** Work to be completed **
According to the release notes for versions 1.0.0 to 1.0.2, on what date was Version 1.0.1 deployed?

** Selected passage **
•••••

Version 1.0.2

Deployed: 22th January 2021

Contributors

  • Nicolas Galli

  • Pradumna Suryawanshi

  • Elamraoui Sohayb

  • Soledad Galli

New transformers

  • CombineWithReferenceFeatures: applies mathematical operations between a group of variables and reference variables (by Nicolas Galli)

  • DropMissingData: removes missing observations from a dataset (Pradumna Suryawanshi)

Bug Fix

  • Fix bugs in SelectByTargetMeanPerformance.

  • Fix documentation and jupyter notebook typos.

Tutorials

  • Creation: updated “how to” examples on how to combine variables into new features (by Elamraoui Sohayb and Nicolas Galli)

  • Kaggle Kernels: include links to Kaggle kernels

Version 1.0.1

Deployed: 11th January 2021

Bug Fix

  • Fix use of r2 in SelectBySingleFeaturePerformance and SelectByTargetMeanPerformance.

  • Fix documentation not showing properly in readthedocs.

Version 1.0.0

Deployed: 31st December 2020

Contributors

  • Ashok Kumar

  • Christopher Samiullah

  • Nicolas Galli

  • Nodar Okroshiashvili

  • Pradumna Suryawanshi

  • Sana Ben Driss

  • Tejash Shah

  • Tung Lee

  • Soledad Galli

In this version, we made a major overhaul of the package, with code quality improvement throughout the code base, unification of attributes and methods, addition of new transformers and extended documentation. Read below for more details.

New transformers for Feature Selection

We included a whole new module with multiple transformers to select features.

  • DropConstantFeatures: removes constant and quasi-constant features from a dataframe (by Tejash Shah)

  • DropDuplicateFeatures: removes duplicated features from a dataset (by Tejash Shah and Soledad Galli)

  • DropCorrelatedFeatures: removes features that are correlated (by Nicolas Galli)

  • SmartCorrelationSelection: selects feature from group of correlated features based on certain criteria (by Soledad Galli)

  • ShuffleFeaturesSelector: selects features by drop in machine learning model performance after feature’s values are randomly shuffled (by Sana Ben Driss)

  • SelectBySingleFeaturePerformance: selects features based on a ML model performance trained on individual features (by Nicolas Galli)

  • SelectByTargetMeanPerformance: selects features encoding the categories or intervals with the target mean and using that as proxy for performance (by Tung Lee and Soledad Galli)

•••••

** Record excerpts **
Computed properties of Fr2KLuI6 (Fm-3m)

Fr2KLuI6 was derived from Fr2KYBr6 (Fm-3m; itself a constructed crystal) by replacing Br by I, then replacing Y by Lu.

Structure relaxed by r2SCAN in our DFT code. Also run on that structure: the hybrid HSE06 (our DFT code). Relaxed separately: PBEsol (our DFT code) and the machine-learned potential PET-MAD-S 1.6.

Computing times, on virtual CPUs of a shared AMD EPYC server
Method | k-points | One run
r2SCAN (our DFT code) | 4×4×4 | 86 s on 1 CPU
PBEsol (our DFT code) | 4×4×4 | 42 s on 1 CPU
SCAN (VASP) | 4×4×4 | not given
SCAN+rVV10 (VASP) | 4×4×4 | not given
HSE06 (our DFT code) | 2×2×2 | 63 s on 2 CPUs
HISS (our DFT code) | 2×2×2 | 65 s on 2 CPUs
HSE06+BSE (VASP) | 3×3×3 | not given
PET-MAD-S 1.6 | n/a | 1.2 s on 1 CPU
One run is the wall time to compute the 10-atom cell from scratch, at fixed geometry with those k-points, plus any analysis of its bands, orbitals and charges, which differs between methods. The time of a method with +BSE in its name includes its semilocal bands and screening, but not the run whose gap it borrows.

Spin-orbit coupling is left out of the properties listed below, though the crystal holds I. The formation energy's elemental references include the I2 molecule.

Cubic, Fm-3m (No. 225), with a = 12.602 Å
K 4a (0, 0, 0)
I 24e (0, 0, 0.2649)
Lu 4b (0, 0, 1/2)
Fr 8c (1/4, 1/4, 1/4)

K has 6 I at 3.34 Å; Lu has 6 I at 2.96 Å.

At 0 K, r2SCAN finds a vibration that is very soft or unstable.

Band gap (eV): r2SCAN gives 4.00, HSE06 gives 4.51, PBEsol gives 3.46
Formation energy (eV/atom): r2SCAN gives −1.823, PBEsol gives −1.614, PET-MAD-S 1.6 gives −1.823
Volume per atom (Å³): r2SCAN gives 50.04, PBEsol gives 47.87, PET-MAD-S 1.6 gives 50.60
Harmonic-mean electron mass (m_e): PBEsol gives 0.892
Long-wavelength refractive index: r2SCAN gives 1.78, PBEsol gives 1.87
Highest TO phonon at Γ (cm⁻¹): r2SCAN gives 144, PBEsol gives 148, PET-MAD-S 1.6 gives 136

In r2SCAN the valence edge is mainly I p; the conduction edge is mainly Lu d.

•••••

** Task result **
11th January 2021